The Company is proposing a reverse stock split of the common stock on an 80:1 basis. Once the reverse stock split is effective, there will be sufficient shares of common stock available for the conversion of Series A preferred stock.


SECTION 5 – CORPORATE GOVERNANCE AND MANAGEMENT

Item 5.02 Departure of Directors or Certain Officers; Election of Directors; Appointment of Certain Officers; Compensatory Arrangements of Certain Officers.


On May 12, 2008, the Company and Mr. Gunther Than, acting as majority shareholder and as a director, appointed the following two persons to serve as additional directors, bringing to five the total numbers of our directors.  None of our directors are compensated for their services as directors.  The new directors will not be assigned to serve on our audit committee.


Michael J. Woodford, Esq., age 53, has been since 1986 a self-employed corporate attorney with a law practice based in Boulder, Colorado.  Mr. Woodford was appointed as a director of the Company in May 2008.  Mr. Woodford, since April 2008, also serves as a director of The Fight Zone, Inc., a non-reporting company whose common stock is quoted on the Pink Sheets.


William D. Smith, age 72, was re-appointed to the Board of Directors in May 2008.  Mr. Smith was a director of the Company between 2002 and 2004 and between 1995 and 1997. He retired in 1982 from McGraw-Hill Inc. where he was a director of systems development.

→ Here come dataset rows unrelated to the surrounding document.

tungstenite (WS2) (P6_3/mmc), C at the S position, substituted fraction x = 1/16; HSE06+D3(BJ); calculated widest DOS gap near the Fermi level EF: 0.450 eV; calculated ε(lowest unoccupied) − ε(highest occupied): 0.450 eV [experiment: undoped WS2 (2H, P63/mmc): band gap 1.35 eV (single crystal, 300 K, indirect, optical absorption)]
YSc2In3N6 (Cm); HSE06; calculated widest DOS gap near the Fermi level EF: 2.065 eV; calculated ε(lowest unoccupied) − ε(highest occupied): 2.065 eV
Al8PAs3Sb4 (Pm); optB86b-vdW; calculated widest DOS gap near the Fermi level EF: 0.667 eV; calculated ε(lowest unoccupied) − ε(highest occupied): 0.667 eV
ZrP2S6 (P42/m); TASK; calculated widest DOS gap near the Fermi level EF: 2.345 eV; calculated ε(lowest unoccupied) − ε(highest occupied): 2.345 eV
TaS2H (R3m); MS-B86bl; calculated widest DOS gap near the Fermi level EF: 2.153 eV; calculated ε(lowest unoccupied) − ε(highest occupied): 2.153 eV
Cs2BrClF2 (I4mm), neutral Cs vacancy (site 1 of 2), 30-atom cell; AM05; calculated widest DOS gap near the Fermi level EF: 2.870 eV; calculated ε(lowest unoccupied) − ε(highest occupied): 0.000 eV
YSc4AlN6 (C2/m), Hf at the Sc position (site 1 of 2), substituted fraction x = 1/16; HSE06; calculated widest DOS gap near the Fermi level EF: 1.131 eV; calculated ε(lowest unoccupied) − ε(highest occupied): 0.000 eV
GaGeO3 (P-31m), Si at the Ga position, substituted fraction x = 1/6; HSE06; calculated widest DOS gap near the Fermi level EF: 3.373 eV; calculated ε(lowest unoccupied) − ε(highest occupied): 0.000 eV
MgSc2MnO6 (R-3), Cu at the Mg position, substituted fraction x = 1/4; r²SCAN+rVV10 (remark: doubtful); calculated widest DOS gap near the Fermi level EF: 1.138 eV; calculated ε(lowest unoccupied) − ε(highest occupied): 0.000 eV
Mg3V2O8 (Cmce), Ru substituting for V, 1 in 4; HSE06; calculated widest DOS gap near the Fermi level EF: 1.791 eV; calculated ε(lowest unoccupied) − ε(highest occupied): 1.791 eV; M_tot per cell: 1 Bohr magnetons; largest local spin magnetic moment μ_spin: 0.513 Bohr magnetons [experiment: undoped Mg3V2O8 (Cmce): optical gap 3.85 eV (fundamental absorption boundary, optical absorption)]
BiGaO3 (R-3), S at the O position, substituted fraction x = 1/24; HSE06 (remark: doubtful: it relaxed to a cell whose proportions differ from the given one's by over 8%); calculated widest DOS gap near the Fermi level EF: 4.031 eV; calculated ε(lowest unoccupied) − ε(highest occupied): 4.031 eV
GeO2 (I-4), P at the O position (site 2 of 2), substituted fraction x = 1/24; RS-DDH; calculated widest DOS gap near the Fermi level EF: 4.797 eV; calculated ε(lowest unoccupied) − ε(highest occupied): 4.797 eV; M_tot per cell: 1 Bohr magnetons; largest local spin magnetic moment μ_spin: 0.498 Bohr magnetons [experiment: undoped GeO2 (rutile, P42/mnm): band gap 4.68 eV]
wolframite-type ScTaO4; MN15; calculated widest DOS gap near the Fermi level EF: 7.619 eV; calculated ε(lowest unoccupied) − ε(highest occupied): 7.619 eV
Sn2S3Se (P3m1), I substituting for S (site 1 of 3), 1 in 12; PBEsol+D3(BJ); calculated widest DOS gap near the Fermi level EF: 0.530 eV; calculated ε(lowest unoccupied) − ε(highest occupied): 0.000 eV
chalcopyrite ZnSnP2, Co at the Zn position, 25% Co doping; mBJ; calculated widest DOS gap near the Fermi level EF: 0.798 eV; calculated ε(lowest unoccupied) − ε(highest occupied): 0.798 eV [experiment: undoped ZnSnP2 (chalcopyrite, I-42d): band gap 1.66 eV (at Γ)]
ScAg2CoF7 (Imma), Cl at the F position (next to 1 Sc), substituted fraction x = 1/28; HSE06 (remark: not the ground state); calculated widest DOS gap near the Fermi level EF: 3.188 eV; M_tot per cell: 12 Bohr magnetons; largest local spin magnetic moment μ_spin: 2.729 Bohr magnetons
Bi2InSe4I (C2/m); evGW0@r²SCAN; calculated widest DOS gap near the Fermi level EF: 1.862 eV; calculated ε(lowest unoccupied) − ε(highest occupied): 1.862 eV
tavorite FeSO4F (C2/c), Br at the O position (site 1 of 2), substituted fraction x = 1/16; HSE06 (remark: not the ground state); calculated widest DOS gap near the Fermi level EF: 2.596 eV; calculated ε(lowest unoccupied) − ε(highest occupied): 0.243 eV; M_tot per cell: 19 Bohr magnetons; largest local spin magnetic moment μ_spin: 4.210 Bohr magnetons
AuGaSe2 (Cc), neutral Au vacancy, 32-atom cell; HSE06; calculated widest DOS gap near the Fermi level EF: 1.929 eV; calculated ε(lowest unoccupied) − ε(highest occupied): 0.000 eV
rock-salt SrS (Fm-3m); r²SCAN+D3(BJ)-ATM; calculated widest DOS gap near the Fermi level EF: 2.895 eV; calculated ε(lowest unoccupied) − ε(highest occupied): 2.895 eV [experiment: band gap 4.32 eV (an indirect gap, at an unstated temperature)]
Si2CN4 (Pc), Nb at the Si position, substituted fraction x = 1/8; r²SCAN-L; calculated widest DOS gap near the Fermi level EF: 2.313 eV; calculated ε(lowest unoccupied) − ε(highest occupied): 0.521 eV
AgBF4 (Cmcm), Cl at the F position (site 1 of 2), substituted fraction x = 1/24; HSE06; calculated widest DOS gap near the Fermi level EF: 4.842 eV; calculated ε(lowest unoccupied) − ε(highest occupied): 4.842 eV
InGa6P5As2 (R3m), neutral Ga vacancy (site 3 of 6), supercell size: 42 atoms; HSE06; calculated widest DOS gap near the Fermi level EF: 0.759 eV; calculated ε(lowest unoccupied) − ε(highest occupied): 0.000 eV
Zn2Cl3Br (Pmm2); HSE06+D3; calculated widest DOS gap near the Fermi level EF: 4.375 eV; calculated ε(lowest unoccupied) − ε(highest occupied): 4.375 eV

Messrs. Woodford and Smith have not been involved in any of the following events during the past five years:


1.

any bankruptcy petition filed by or against any business of which such person was a general partner or executive officer either at the time of the bankruptcy or within two years prior to that time;


2.

any conviction in a criminal proceeding or being subject to a pending criminal proceeding (excluding traffic violations and other minor offenses);


3.

being subject to any order, judgment, or decree, not subsequently reversed, suspended or vacated, of any court of competent jurisdiction, permanently or temporarily enjoining, barring, suspending or otherwise limiting his involvement in any type of business, securities or banking activities; or


4.

being found by a court of competent jurisdiction (in a civil action), the Commission or the Commodity Futures Trading Commission to have violated a federal or state securities or commodities law, and the judgment has not been reversed, suspended, or vacated.





SIGNATURES


Pursuant to the requirements of the Securities Exchange Act of 1934, the registrant has duly caused this report to be signed on its behalf by the undersigned hereunto duly authorized.


View Systems, Inc.

(Registrant)

Date: July 7, 2008

/s/ Gunther Than

Gunther Than, CEO

(Signature)*





 *Print name and title of the signing officer under his signature.